#### [Excerpt to read]
________________________________________

IBM Support

Boundary Condition Can Occur When Using Client-Side Deduplication Causing Some Data in a Container Storage Pool to Be Left Unrecoverable

Flashes (Alerts)


Abstract

APARs IT28096 and IT29362 may affect directory-container and cloud-container storage pools which can result in damaged deduplicated extents (chunks). Any files affected by the damaged deduplicated extents may become unrecoverable. This potential loss of data may affect the ability to restore, retrieve, or space management recall the data at some future time.

Both APARs represent boundary conditions that may result in incorrect data being written to a container storage pool. For APAR IT28096, the issue occurs when client-side deduplication is being performed and the server makes an incorrect determination about where in the data stream extents begin and end. For APAR IT29362, the issue occurs during error handling writing to the container storage pool. For both APARs, the result is that deduplicated extents written to the storage pool may be incorrect. As a result of these incorrect deduplicated extents written to the storage pool, data read operations, such as by the client or REPLICATE NODE for restore or retrieve, will fail. For both cases, in a directory container pool, AUDIT CONTAINER will detect and report that there are damaged deduplicated extents in the respective containers. Note that the incorrect deduplicated extents may be propagated from the source to the target in a server-to-server replication pair where PROTECT STGPOOL is being used.

________________________________________

#### [Work to complete]
In the IBM Support alert, when does the issue for APAR IT29362 occur?

________________________________________

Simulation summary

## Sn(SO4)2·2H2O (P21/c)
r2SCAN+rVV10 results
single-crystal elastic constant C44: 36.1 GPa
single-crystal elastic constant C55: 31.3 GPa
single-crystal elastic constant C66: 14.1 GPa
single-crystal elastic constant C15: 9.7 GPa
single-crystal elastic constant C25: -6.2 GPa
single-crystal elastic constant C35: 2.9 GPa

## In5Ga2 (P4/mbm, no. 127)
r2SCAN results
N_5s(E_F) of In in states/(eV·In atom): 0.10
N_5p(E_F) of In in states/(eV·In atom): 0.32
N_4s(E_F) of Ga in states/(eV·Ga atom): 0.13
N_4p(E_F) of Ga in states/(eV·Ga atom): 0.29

________________________________________

#### [Final answer]
It occurs during error handling writing to the container storage pool.